We did a continuous series of base planning studies. One idea which came out of it is that you can get high density by building around the perimeter of a site, as in the squares of London. And in the case of a London square, you create a mini-park in the center. So a series of organic segments in the early studies started to form enclosures, all of which were in turn related to the scale of the Stanford campus. These studies finally morphed into a circular building that would enclose the private space in the middle—essentially a park that would replicate the original California landscape, and parts of it would also recapture the orchards of the past.

But when you read Julia Love in Reuters, Apple is driving the detail.

Apple's novel approach to the building took many forms. Architect German de la Torre, who worked on the project, found many of the proportions - such as the curve of a rounded corner - came from Apple's products. The elevator buttons struck some workers as resembling the iPhone's home button; one former manager even likened the toilet's sleek design to the device. But de la Torre ultimately saw that Apple executives were not trying to evoke the iPhone per se, but rather following something akin to the Platonic ideal of form and dimension. ”They have arrived at design principles somehow through many years of experimentation, and they are faithful to those principles," de la Torre said.

I suspect many architects would bristle at the words “designed in collaboration,” but Norman Foster is also obsessed with quality and detail, and in the full Architectural Record interview, he does not use the word collaboration.
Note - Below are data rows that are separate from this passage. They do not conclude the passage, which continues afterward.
DFT results

According to r²SCAN-L, In₆N₃PAs₂ in P3m1 (ordered P3m1 structure with 17% unlike-atom pairs) (remark: doubtful: it includes the strain energy of another functional's geometry) has a total energy minus that of the P3m1 configuration in which 33% of pairs are unlike of -10.79 meV/atom.

At the HSE06 hybrid DFT level, MgZr₂Pt₄Zn in R3m (ordered R3m structure with 50% unlike-atom pairs) shows a density of states N(E) averaged over approximately EF ± 0.4 eV of 0.425 states/eV per atom.

According to DFT (PBEsol), PbTiGeO₅ in C2/c has a median optical transition energy E_med of 5.798 eV.

According to DFT (PBEsol), ZrRuCoGa in F-43m has an average volume per atom of 14 A^3/atom.

At the DFT (PBEsol) level, RaSr₄O₅ in C2/m shows a formation energy from the elements of -2.7 eV atom⁻¹.

At the HSE06 hybrid DFT level, SrZn₅Bi₄ in P-3m1 (remark: doubtful: it includes the strain energy of another functional's geometry) shows a formation energy from the elements of -0.1 eV atom⁻¹.

At the r2SCAN meta-GGA level, Ta₂WCo₉ in R3m (+0.5% (10-10) biaxial strain) shows a computed band-gap energy of 0.0 eV.

At the DFT-LDA level, WCr₂PtC in P4/mmm (+1% (001) biaxial strain, out-of-plane dimension fixed) shows a density of states N(E) averaged over approximately EF ± 0.4 eV of 0.988 states/eV per atom and a highest spin magnetic moment among all atomic sites of 1.135 μ_B.

At the LAK level, Ag₂Te₂Se in C2/m (-1.5% (001) biaxial strain) shows a density of states N(E) averaged over approximately EF ± 0.2 eV of 0.488 states/eV per atom.

At the optB86b-vdW level, Y₄PdAu₂Zn in R-3m shows a density of states N(E) averaged over approximately EF ± 0.2 eV of 0.611 states/eV per atom.

At the DFT (PBEsol) level, V3Cr3RhGa in R3 shows an average volume per atom of 13 A^3/atom.

At the r2SCAN meta-GGA level, Ni3Ag7 in C2/m shows a calculated density of 10.18 g/cm^3, an average distance from each atom to its closest neighbor of 2.701 Å, an a-axis lattice constant of 14.20 Å, a cell length b of 3.921 Å, a unit cell dimension c of 5.580 Å and a cell angle beta (conventional cell) of 102.1 degrees.

At the HSE06 hybrid DFT level, Ga₃AlN₂As₂ in Pm (-1% (001) biaxial strain) shows a density of states N(E) averaged over approximately EF ± 0.2 eV of 0.012 states/eV per atom.

According to r2SCAN meta-GGA, ZrGe₂SiO₈ in Cmmm has an average volume per atom of 10 A^3/atom.

At the DFT (PBEsol) level, Ag₃CuAl₂ in Amm2 (with the lattice vectors of Ag₃CuIn₂) shows an average distance from each atom to its closest neighbor of 2.798 Å and an average distance from the Al site to its 12 nearest neighbors of 2.917 Å.

According to r2SCAN meta-GGA, FePd₈Cu₂ in C2/m (+1% (001) biaxial strain) has an average volume per atom of 14 A^3/atom.

At the rVV10 level, Co₂Ga₂Se₅ in P-3m1 (P = 1.5 GPa) shows an average volume per atom of 21 A^3/atom.

At the MS2 level, WCrNi in Imma (+2% biaxial strain in the (010) plane) shows a density of states N(E) averaged over approximately EF ± 0.2 eV of 1.101 states/eV per atom.

According to HSE06 hybrid DFT, Cs₃RbRhO₄ in Cm (applied [010]–[100] shear of +1.8%) has a net spin moment of 0.3 μB per atom.

At the r2SCAN meta-GGA level, Al2GeO2 in I4/mmm shows a calculated density of 3.939 g/cm^3, an average distance from each atom to its closest neighbor of 2.141 Å, an a-axis lattice constant of 3.355 Å, a unit cell dimension c of 11.88 Å and an average distance from the Al site to its 4 nearest neighbors of 1.881 Å.

At the MEAM (force field) level, MnFe₅CoNi in Immm (+3% (001) biaxial strain) shows an energy difference ΔE with respect to the unstrained lattice of 9.948 meV/atom and an average in-plane normal stress (+ tensile, − compressive) of 4.648 GPa.

According to r2SCAN meta-GGA, LuNiPb in P6₃mc has a density of states N(E) averaged over approximately EF ± 0.2 eV of 0.706 states/eV per atom.

According to rSCAN, Ca5Au4Ga in P4/mmm (remark: doubtful) has a density of states N(E) averaged over approximately EF ± 0.2 eV of 0.649 states/eV per atom.

At the r2SCAN meta-GGA level, Rh₂CuAl₄ in R-3m shows an average volume per atom of 14 A^3/atom.

According to vdW-DF-cx, Co6Pd2Sn3Sb in Pmm2 (remark: doubtful: it includes the strain energy of another functional's geometry) has a formation energy from the elements of 0.1 eV atom⁻¹.

At the HISS level, C₁₆H₁₁ClO in P1 (uniaxially strained by +2.25% along [010]) (remark: doubtful) shows an electron effective mass of 5.33 mₑ.

At the PET-OMAD-S (machine-learned potential) level, HfPtS₄ in P1 (remark: doubtful: it includes the strain energy of another functional's geometry) shows a formation energy from the elements of -0.9 eV atom⁻¹.

At the SevenNet-l3i5 (machine-learned potential) level, HfZrTi₂V₂Ru₂ in P-4m2 (remark: not the ground state; without LO-TO splitting) shows a highest phonon wavenumber at q = 0 (without LO–TO splitting) of 210 1/cm.

According to HSE12, Rb₂LiScH₆ in Fm-3m has an average volume per atom of 15 A^3/atom.

At the r2SCAN meta-GGA level, BaNbP2 in R-3m shows a formation energy from the elements of -0.9 eV atom⁻¹.

At the DFT (PBEsol) level, LiBGeO₄ in I-4 (-0.5% (110) biaxial strain) shows a low-frequency dielectric constant of 7. In the lab, unstrained LiBGeO4 (I-4) shows a static permittivity of 6.28 (polycrystal, 97% dense, Hakki-Coleman microwave resonator).

According to r²SCANh, In2Se5 in Cc (-3% uniaxial strain along [100]) has a computed min. direct gap of 2.170 eV.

Task: estimate the HSE result for Cu2GeSe3 (copper germanium selenide) (Cmc2_1, #36).
Answer: formation energy -0.35 eV atom⁻¹
As measured, Cu2GeSe3 (Cc) has a formation enthalpy of -170 kJ/mol (at 298 K, by electromotive force measurements).

Task: estimate the optB88-vdW result for cadmoselite (cadmium(II) selenide) (-1.2% uniaxial deformation along [1-100]).
Answer: harmonic average of the effective mass of holes over crystal directions 0.150 m_0, strain energy Es 0.488 meV atom⁻¹ and longitudinal stress in uniaxial tension (+) or compression (−) -0.419 GPa
Experimentally, unstrained CdSe (P63mc) has a hole mass of 0.6 m_e (density-of-states).

Q: What does HSE give for RaAg2SiS4 (I222) (+2.4% shear strain between [010] and [001])?
A: The computed lowest direct band-gap energy E_dir is 2.733 eV, the harmonic average of the effective mass of holes over crystal directions is 0.512 m_0, the strain energy Es is 0.424 meV atom⁻¹ and the stress in shear is 0.450 GPa.

Q: What does GGA-PBEsol give for Al2GaIn3Sb6 (Pmm2, #25)?
A: The formation energy is -0.08 eV atom⁻¹.

Task: estimate the HSE result for Ag6Ge2O7 (P2_1, #4).
Answer: a 5.494 Å, cell parameter along the b axis 9.982 Å, cell parameter along the c axis 16.50 Å, density 6.640 g/cc, mean distance to the closest neighbouring atom 1.935 Å and lattice angle β of the conventional cell 90.29 degrees
Experimentally, Ag6Ge2O7 (P21) has a = 5.371, b = 9.983, c = 16.225 Å (crystal structure determination, on the paper's own axes).

Task: estimate the GGA-PBEsol result for Sc2La4O (I4/mmm, #139).
Answer: lowest zone-center optical phonon frequency (negative if imaginary) 56.09 cm^-1

Q: What does r²SCAN give for AlScN2 (C2/m, #12) (constrained to the InAlN2 lattice)?
A: The electron band mass is 0.42 m_0.

Q: What does HSE give for Fe6O (P-31m, #162)?
A: The density of states N(E) averaged over approximately EF ± 0.2 eV is 0.346 states/eV per atom, the spin polarization ratio near the Fermi energy is -53.96 % and the highest spin moment of any atom is 3.111 μB.

Q: What does MACE-MPA-0 (machine-learned potential) give for CuCoPtTi (Pmmm, #47)?
A: The volume per atom is 13.3 A^3/atom.

Task: estimate the LDA result for NiCo3 (P-6m2, #187).
Answer: density of states N(E) averaged over approximately EF ± 0.2 eV 1.007 states/eV per atom, avg. Fermi velocity vF 2.920 10⁵ m/s, spin polarization ratio near the Fermi energy -59.24 % and highest spin moment of any atom 1.517 μB

Task: estimate the SevenNet-l3i5 (machine-learned potential) result for Pb4CdS3Se2 (R3m).
Answer: formation energy -0.53 eV atom⁻¹

Task: estimate the HSE result for chalcopyrite magnesium germanium diphosphide (+3% biaxial strain parallel to (001)).
Answer: strong-absorption onset (α = 10 μm⁻¹) 2.970 eV, reflectance at 589 nm 26.22 %, refractive index at 589 nm 3.099, extinction coefficient k at 589 nm 0.000, refractive index at 193 nm 2.080 and extinction coefficient k at 193 nm 2.556

Task: estimate the r2SCAN+rVV10 result for Mo8Cr2Ta (C2/m, #12) (constrained to the TaW2Mo8 lattice).
Answer: computed band gap 0.00 eV

Task: estimate the r²SCAN result for Zr3Ti2VCu2 (C2) (on the lattice of Zr3Ti2VPd2).
Answer: density of states N(E) averaged over approximately EF ± 0.2 eV 0.977 states/eV per atom, spin polarization ratio near the Fermi energy -17.59 % and highest spin moment of any atom 1.950 μB

Task: estimate the HSE result for Pd4NbTa (Cmmm, #65).
Answer: lowest zone-center optical phonon frequency (negative if imaginary) 31.65 cm^-1

Task: estimate the HSE result for Mg2Pt4B (Cmmm) (at 12 GPa).
Answer: density of states N(E) averaged over approximately EF ± 0.2 eV 0.217 states/eV per atom

Task: estimate the r2SCAN50 result for LaCmBr3Cl3 (P-6, #174) (-1.5% uniaxial deformation along [11-20]).
Answer: magnetic moment 0.88 Bohr magnetons per atom

Task: estimate the DSH result for C6H8B2Te4 (P-1, #2) (P = 0.5 GPa).
Answer: computed lowest direct band-gap energy E_dir 2.896 eV

Q: What does TASK give for Be2CdMgTe4 (P3m1, #156) (remark: doubtful)?
A: The electron band mass is 0.27 m_0.

Q: What does GGA-PBEsol give for Mg4Pt3Cd (P4/mmm)?
A: The volume per atom is 16.3 A^3/atom.

Task: estimate the SevenNet-l3i5+D3(BJ) (machine-learned potential) result for CaSnSb2O8 (C2/m).
Answer: Voigt–Reuss–Hill shear modulus 72.77 GPa, modulus of elasticity (Hill average) 189.6 GPa, Poisson's ratio (Hill) 0.302, polycrystalline P-wave velocity 6.670 km/s, polycrystalline shear wave velocity 3.550 km/s and θD^el 506.0 K

Q: What does r2SCAN+D3(BJ) give for Pt2Zr2Se5Te3 (P3m1, #156) (+2.4% biaxial strain in (0001), no Poisson relaxation)?
A: The computed band gap is 0.00 eV.

Task: estimate the GGA-PBEsol result for In2PtCe (Cmcm, #63).
Answer: volume per atom 22.0 A^3/atom

Task: estimate the HSE result for InNiTlF6 (P312, #149) (constrained to the TlNiGaF6 lattice) (remark: doubtful: the k-points may have missed a band edge, or a crossing of bands).
Answer: computed band gap 4.91 eV

Task: estimate the QSGW result for N (elemental nitrogen) (Cmcm, #63) (P = 4.5 GPa).
Answer: computed lowest direct band-gap energy E_dir 13.29 eV
When N2 (Pa-3) is measured, the optical gap is 8.5 eV (film, 6 K, VUV absorption).

Task: estimate the GGA-PBEsol result for MnY2S4 (Cmc2_1, #36) (alternating spin-up and spin-down (001) planes) (remark: doubtful: the gap is so narrow that the bands may be crossed or inverted).
Answer: computed band gap 0.06 eV

Task: estimate the r²SCAN result for Ba2Sb3AsP2 (P1, #1).
Answer: computed band gap 0.27 eV

Task: estimate the WC result for Pb4Hg3S6Se (R3m) (remark: doubtful: it includes the strain energy of another functional's geometry).
Answer: formation energy -0.31 eV atom⁻¹

Task: estimate the r²SCAN result for HfAg2Cs2S4 (C222, #21).
Answer: volume per atom 29.4 A^3/atom

Q: What does SevenNet-l3i5 (machine-learned potential) give for Ga3B3As4Sb2 (P3m1, #156)?
A: The volume per atom is 19.7 A^3/atom.

Q: What does vdW-DF-C09 give for AlCoGe (Pnma, #62)?
A: The density of states N(E) averaged over approximately EF ± 0.4 eV is 0.527 states/eV per atom.

Q: What does optB88-vdW give for CCl3F3Si (C2/m, #12)?
A: The lowest zone-center optical phonon frequency (negative if imaginary) is 31.82 cm^-1.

In my first post on this building in 2011 I wrote:

Albert Camus said "All great deeds and all great thoughts have a ridiculous beginning. Great works are often born on a street corner or in a restaurant's revolving door".

So what is one to say about Apple's proposed new headquarters, a building with no corners and no streets? That is it anti-urban, anti-social, anti-environmental and probably anti-Apple. And, that it could signal the end of Apple as a creative juggernaut.

A lot of people do feel that Apple has lost its creative mojo; in the Atlantic, Ian Bogost is scathing about this building and current apple products. He has a point; there is nothing in the new Apple macbooks that make me really want to run out and replace my 2012 macbook pro. It has all become incremental rather than revolutionary.

© Apple

But now that the building is finished, I am going to stop complaining about it. There is lots to love in the last paragraph of the press release [though I still have to add snark]

Designed in collaboration with Foster + Partners,[did that] Apple Park replaces 5 million-square-feet of asphalt and concrete with [roughly 5,250,000 square feet of asphalt and concrete topped with] grassy fields and over 9,000 native and drought-resistant trees, and is powered by 100 percent renewable energy. With 17 megawatts of rooftop solar, Apple Park will run one of the largest on-site solar energy installations in the world. [that’s up from 8 megawatts originally planned] It is also the site of the world’s largest naturally ventilated building, projected to require no heating or air conditioning for nine months of the year.

Norman Foster is one of the world’s great architects and he has designed a masterpiece here. Let’s leave it at that.